Do all-risks policies permit contractors to avoid liability for insured losses? A recent Court of Session case suggests not

Francis Ho

Insurance plays a key role in mitigating risks on a construction project. Despite this, its mere incidence is not enough to absolve contractual liability. Whether or not a party is accountable will depend on the contract terms.

Insurance is often used in one of two ways. On the one hand, it can safeguard the liability of one or more insured parties. Take professional indemnity insurance, for instance. If a consultant is negligent, it still attracts the blame but often its insurer will end up writing the cheque.

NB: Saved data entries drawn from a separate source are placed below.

Task: estimate the DFT-PBEsol result for GaAlS3 in Cc (-1.5% biaxial strain in the (001) plane) (remark: doubtful).
Answer: hole effective mass (harmonic mean over directions) 0.836 m_0

Q: What does MACE-MPA-0 (machine-learned potential) give for GaAlN2 in I41/amd?
A: The atomic volume is 9 A^3/atom.

Q: What does RPBE give for Sr2ZrSnO6 in P4/mbm?
A: The calculated band-gap energy is 2.7 eV.

Task: estimate the DFT (LDA) result for Zn2GaIn3O8 in Cm.
Answer: heat of formation -1.8 eV per atom

Q: What does DFT-PBE give for Co2NiSi6 in I4/mmm?
A: The atomic volume is 13 A^3/atom.

Q: What does RPBE give for Ni6Al7In2 in R3 (+2.4% uniaxial strain along [1-100])?
A: The average DOS within approximately ±0.4 eV of the Fermi level is 0.306 states/eV per atom.

Q: What does DFT-PBE give for SnTiN2 in Ima2?
A: The me* is 0.50 m_0.

In experiments on unstrained SnSb (alloy, R-3m), the band gap is 0 eV (metallic, no gap).
Task: estimate the LDA (VWN) result for NaCl-type tin antimonide (+2.4% biaxial strain in the (001) plane, other dimensions held).
Answer: calculated band-gap energy 0.0 eV

Q: What does DFT-PBEsol give for ordered NiP0.5As0.5 in C2/m?
A: The electronic density of states at the Fermi level N(EF) is 0.435 states/eV per atom.

Task: estimate the TPSS result for MnRhCd2 in Fm-3m (at 6 GPa).
Answer: average DOS within approximately ±0.2 eV of the Fermi level 0.613 states/eV per atom, average Fermi velocity 5.107 10⁵ m/s, spin polarization near the Fermi level -25.69 % and largest on-site spin moment 3.915 μ_B

Q: What does DFT-PBEsol give for Ti4CN3 in C2/m (+0.8% uniaxial strain along [100])?
A: The maximum first-shell Ti–neighbour separation r_max is 2.133 Å and the avg. transverse strain εT is -0.183 %.

Task: estimate the DFT-PBE result for RbSrLaTeO6 in F-43m (+0.8% biaxial strain in the (111) plane) (remark: doubtful: the cells may differ in a second way, such as a distortion that only some of them made, so their differences needn't come from the stated change).
Answer: ΔE vs. the undeformed cell -2.113 meV/atom and mean biaxial stress (tension positive) 0.070 GPa

When PbTiO3 (P4mm) is measured, the volume is 12.67 Å³/atom (158 K, diffraction).
Q: What does WC give for cubic perovskite lead(II) titanate?
A: The atomic volume is 12 A^3/atom.

Task: estimate the DFT-PBEsol result for ordered PbZnSe1.5Te0.5 in Pm (on the lattice of Cd2Zn2Se3Te) (remark: doubtful: the gap is so narrow that the bands may be crossed or inverted).
Answer: calculated band-gap energy 0.1 eV

Q: What does DFT (LDA) give for ordered LiTa0.5Nb0.5O3 in R3?
A: The calculated band-gap energy is 3.4 eV.

Q: What does LAK give for Pb2HgH6 in I4/mmm (remark: doubtful: it includes the strain energy of another functional's geometry)?
A: The heat of formation is 0.5 eV per atom.

Q: What does Tersoff (force field) give for 2H-Si0.5Ge0.5 (+3.6% biaxial strain in the (0001) plane)?
A: The lowest Γ-point phonon frequency excluding acoustic modes (imaginary reported as negative) is 117.0 cm^-1.

Q: What does r2SCAN+D4 give for NaGaO2 (sodium metagallate) in P3m1?
A: The heat of formation is -1.8 eV per atom.

Task: estimate the DFT-r2SCAN result for TlGeI3 in R3m.
Answer: hole effective mass (harmonic mean over directions) 0.191 m_0

Task: estimate the DFT-HSE06 result for PbCaHf2O6 in P4/mmm.
Answer: calculated band-gap energy 4.3 eV

Task: estimate the DFT-r2SCAN result for InGa3Al2N6 in Pm (+1% uniaxial strain along [010]).
Answer: maximum first-shell Al–neighbour separation r_max 1.942 Å and avg. transverse strain εT -0.258 %

Q: What does GFN1-xTB (tight binding) give for MoZrSe4 in P-6m2 (+1% biaxial strain in the (0001) plane) (remark: doubtful: it relaxed to a cell whose proportions differ from the given one's by over 8%)?
A: The atomic volume is 22 A^3/atom.

Task: estimate the SevenNet-l3i5 (machine-learned potential) result for Ba3ZrSn2O9 in P4/mmm.
Answer: B0 143 GPa

Task: estimate the DFT-HSE06 result for an ultrathin sheet of ScInS3 (on the lattice of ScInSe3).
Answer: calculated lowest direct band-gap energy E_dir 1.815 eV

Q: What does PET-OMAD-S (machine-learned potential) give for ordered Au3Sn0.5Ge0.5 in Pmm2?
A: The shear modulus (VRH average) is 18.92 GPa, the isotropic Young's modulus in the Voigt–Reuss–Hill (VRH) scheme is 54.05 GPa, the Poisson's ratio from the Hill-averaged bulk and shear moduli is 0.428, the longitudinal sound speed in the polycrystalline material is 3.070 km/s, the shear sound speed (polycrystalline) is 1.087 km/s and the Debye temperature from elastic wave velocities is 140.8 K.

Task: estimate the PBE+D3 result for ordered Hg0.5Mg0.5Se0.5Te0.5 in R3m.
Answer: calculated band-gap energy 0.0 eV

Task: estimate the PET-OMat-S (machine-learned potential) result for LuN in Fm-3m (+1.6% biaxial strain in the (001) plane, other dimensions held).
Answer: ΔE vs. the undeformed cell 8.414 meV/atom and mean biaxial stress (tension positive) 6.108 GPa

Task: estimate the DFT-PBEsol result for Mn5Co4Pd in P4/m.
Answer: net magnetization 2.1 μ_B/atom

Task: estimate the PET-OMat-S (machine-learned potential) result for YRu3SnSi in P-6m2.
Answer: atomic volume 18 A^3/atom

Q: What does DFT-r2SCAN give for LiLaHfTiO6 in F-43m?
A: The atomic volume is 12 A^3/atom.

Q: What does DFT-PBE give for ordered InP0.6As0.4 in R3m?
A: The B0 is 54 GPa.

Task: estimate the DFT-PBE result for WMo3O12 in Pm (+1.5% biaxial strain in the (001) plane).
Answer: hole effective mass (harmonic mean over directions) 1.823 m_0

Contrarily, a risk purposely passed on to insurers negates the need for either party to bear its burden. With integrated project insurance project participants look to the insurance rather than to each other when things go wrong.

That remains a nascent product, though, so it’s in relation to construction all-risks (CAR) policies that the contrasting approaches have been most evident. In GD Construction (St Albans) Ltd vs Scottish & Newcastle plc, the employer had sued the appellant when a fire extensively damaged the public house under refurbishment. It failed because the intention of the construction contract, a JCT IFC 84, was that neither party should be liable for damage caused by specified perils, including fire. Consistent with a JCT form, the CAR insurance ought to have dealt with the loss. Alas, the employer was charged with procuring such cover and had omitted to do so.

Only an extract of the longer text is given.